In a government constituted like ours, no great measure can be successful without the concurrence of the efforts of many influential me; and now that we look back on this, we cannot but see that, while no one man can we give all the credit, there is enough to divide and give us an ample share to every one of those who were instrumental in bringing everything to a successful conclusion.

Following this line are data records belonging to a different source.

compound & theory & remark & hole barrier from the first layer into the second [eV] \\
\hline
In$_{0.25}$Al$_{0.75}$N/In$_{0.3125}$Al$_{0.1875}$Ga$_{0.5}$N heterojunction, pseudomorphic on GaN(10$\bar{1}$0) & ML-HSE06 with spin–orbit coupling & this method failed a lab check & -0.38 \\
indium phosphide/In$_{0.4375}$Al$_{0.5}$Ga$_{0.0625}$As$_{0.6875}$P$_{0.3125}$ heterojunction, pseudomorphic on In$_{0.25}$Al$_{0.75}$As(001) & ML-HSE06 with spin–orbit coupling & this method failed a lab check & -0.01 \\
In$_{0.9375}$Ga$_{0.0625}$P/In$_{0.6875}$Ga$_{0.3125}$As$_{0.125}$P$_{0.875}$ heterojunction, pseudomorphic on GaAs(001) & ML-HSE06 with spin–orbit coupling & this method failed a lab check & -0.01 \\
AlAs$_{0.875}$Sb$_{0.125}$/Al$_{0.875}$Ga$_{0.125}$As heterojunction, pseudomorphic on Ge(110) & ML-HSE06 with spin–orbit coupling & this method failed a lab check & 0.24 \\
Si$_{0.125}$Ge$_{0.8125}$Sn$_{0.0625}$/Si$_{0.5}$Ge$_{0.5}$ heterojunction, pseudomorphic on Si(110) & ML-HSE06 with spin–orbit coupling & this method failed a lab check & 0.56 \\
silicon/Si$_{0.75}$Ge$_{0.25}$ heterojunction, pseudomorphic on Si$_{0.25}$Ge$_{0.75}$(001) & ML-HSE06 with spin–orbit coupling & this method failed a lab check & -0.12 \\
AlAs$_{0.9375}$P$_{0.0625}$/Al$_{0.125}$Ga$_{0.875}$As$_{0.375}$Sb$_{0.625}$ heterojunction, pseudomorphic on GaAs(001) & ML-HSE06 with spin–orbit coupling & this method failed a lab check & -1.38 \\
In$_{0.125}$Al$_{0.875}$As/AlAs$_{0.6875}$Sb$_{0.3125}$ heterojunction, pseudomorphic on GaSb(001) & ML-HSE06 with spin–orbit coupling & this method failed a lab check & -0.17 \\
InP/In0.5Ga0.5Sb on InP(001) & ML-HSE06 with spin–orbit coupling & this method failed a lab check & -1.43 \\
MgSe$_{0.75}$Te$_{0.25}$/zinc telluride heterojunction, pseudomorphic on InP(001) & ML-HSE06 with spin–orbit coupling & this method failed a lab check & -1.25 \\
InAs0.625P0.375/GaSb on In0.0625Al0.9375As(001) & ML-HSE06 with spin–orbit coupling & this method failed a lab check & -0.95 \\
In$_{0.8125}$Ga$_{0.1875}$As/Hg$_{0.6875}$Mg$_{0.3125}$Se heterojunction, pseudomorphic on In$_{0.5}$Al$_{0.5}$As(001) & ML-HSE06 with spin–orbit coupling & this method failed a lab check & 0.50 \\
Si$_{0.71875}$Ge$_{0.28125}$/Si$_{0.625}$Ge$_{0.375}$ heterojunction, pseudomorphic on In$_{0.875}$Al$_{0.125}$P(001) & ML-HSE06 with spin–orbit coupling & this method failed a lab check & -0.04 \\
Si$_{0.8125}$Ge$_{0.1875}$/silicon heterojunction, pseudomorphic on Ge(001) & ML-HSE06 with spin–orbit coupling & this method failed a lab check & 0.08 \\
GaAs$_{0.4375}$P$_{0.5}$Sb$_{0.0625}$/aluminum arsenide heterojunction, pseudomorphic on In$_{0.625}$Ga$_{0.375}$P(001) & ML-HSE06 with spin–orbit coupling & this method failed a lab check & 0.55 \\
In$_{0.4375}$Ga$_{0.5625}$As/In$_{0.75}$Al$_{0.125}$Ga$_{0.125}$As$_{0.0625}$P$_{0.9375}$ heterojunction, pseudomorphic on Al$_{0.75}$Ga$_{0.25}$As(001) & ML-HSE06 with spin–orbit coupling & this method failed a lab check & 0.56 \\
AlAs$_{0.75}$P$_{0.25}$/In$_{0.25}$Al$_{0.75}$As heterojunction, pseudomorphic on AlAs$_{0.75}$Sb$_{0.25}$(001) & ML-HSE06 with spin–orbit coupling & this method failed a lab check & -0.13 \\
Si$_{0.875}$Ge$_{0.0625}$Sn$_{0.0625}$/Si$_{0.125}$Ge$_{0.875}$ heterojunction, pseudomorphic on GaAs(001) & ML-HSE06 with spin–orbit coupling & this method failed a lab check & -0.39 \\
In$_{0.5}$Ga$_{0.5}$Sb/In$_{0.125}$Al$_{0.875}$As$_{0.375}$Sb$_{0.625}$ heterojunction, pseudomorphic on GaSb(110) & ML-HSE06 with spin–orbit coupling & this method failed a lab check & 0.72 \\
Zn$_{0.5}$Cd$_{0.5}$Se/indium phosphide heterojunction, pseudomorphic on InP(001) & ML-HSE06 with spin–orbit coupling & this method failed a lab check & -0.36 \\
In$_{0.0625}$Ga$_{0.9375}$As/gallium arsenide heterojunction, pseudomorphic on InP(001) & ML-HSE06 with spin–orbit coupling & this method failed a lab check & -0.01 \\
magnesium oxide/Al$_{0.3125}$Ga$_{0.6875}$N heterojunction, pseudomorphic on GaN(0001) & ML-HSE06 with spin–orbit coupling & this method failed a lab check & -0.54 \\
silicon/Ge$_{0.90625}$Sn$_{0.09375}$ heterojunction, pseudomorphic on GaAs$_{0.125}$P$_{0.875}$(001) & ML-HSE06 with spin–orbit coupling & this method failed a lab check & -1.22 \\
In$_{0.375}$Ga$_{0.625}$As/Al$_{0.125}$Ga$_{0.875}$As$_{0.25}$Sb$_{0.75}$ heterojunction, pseudomorphic on In$_{0.75}$Al$_{0.25}$As(001) & ML-HSE06 with spin–orbit coupling & this method failed a lab check & -0.33 \\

No more fitting words can be chosen to close this paper than those used by Mr. Morris in the Commissioner's Report of 1812:

"The life of an individual is short. The time is not distant when those who make this report will have passed away. But we can fix no term to the existence of a State; and the first wish of a patriot's heart is, that his own may be eternal. But whatever limit may have been assigned to the duration of New York by those eternal decrees which established the heavens and the earth, it is hardly to be expected that she will be blotted from the list of political societies before the effects here predicted shall have been sensibly felt. And even when, by the flow of that perpetual stream which bears all human institutions away, our Constitution shall be dissolved and our laws be lost, still the descendants of our children's children will remain. The same mountains will stand, the same river's flow, new moral combinations will be formed on the old physical foundations, and the extended line of remote posterity, after the lapse of thousands of years, and the ravages of repeated revolutions; when the records of history shall have been obliterated, and the tongue of tradition have converted the shadowy remembrance of ancient events into childish tales of miracle, -- this national work shall remain. It shall bear testimony to the genius, the learning, the industry and intelligence of the present age."